From: Daniel Lezcano <daniel.lezcano@free•fr>
To: "Eric W. Biederman" <ebiederm@xmission•com>
Cc: Pavel Emelyanov <xemul@parallels•com>,
Sukadev Bhattiprolu <sukadev@linux•vnet.ibm.com>,
Serge Hallyn <serue@us•ibm.com>,
Linux Netdev List <netdev@vger•kernel.org>,
containers@lists•linux-foundation.org,
Netfilter Development Mailinglist
<netfilter-devel@vger•kernel.org>,
Ben Greear <greearb@candelatech•com>
Subject: Re: [RFC][PATCH] ns: Syscalls for better namespace sharing control.
Date: Sat, 06 Mar 2010 15:47:55 +0100 [thread overview]
Message-ID: <4B926B1B.5070207@free.fr> (raw)

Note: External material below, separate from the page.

Simulation summary

ScVNi₃N₅ in No. 38; PBEsol; average distance d_avg from Ni to the 3 nearest atoms: 1.772 angstrom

In-Reply-To: <m1vdda1pmx.fsf@fess.ebiederm.org>
Eric W. Biederman wrote:
> Pavel Emelyanov <xemul@parallels•com> writes:
>
>
>>> 2 parallel enters? I meant you have pid 0 in the entered pid namespace.
>>> You have pid 0 because your pid simply does not map.
>>>
>> Oh, I see.
>>
>>
>>> There is nothing that makes to parallel enters impossible in that.
>>> Even today we have one thread per cpu that has task->pid == &init_struct_pid
>>> which is pid 0.
>>>
>> How about the forked processes then? Who will be their parent?
>>
>
> The normal rules of parentage apply. So the child will see simply
> see it's parent as ppid == 0. If that child daemonizes it will become
> a child of the pid namespaces init.
>
> This is a lot like something that gets started from call_usermodehelper. It's
> parent process is not a descendant of init either.
>
>
> The implementation of the join is to simply change current->nsproxy->pid_ns.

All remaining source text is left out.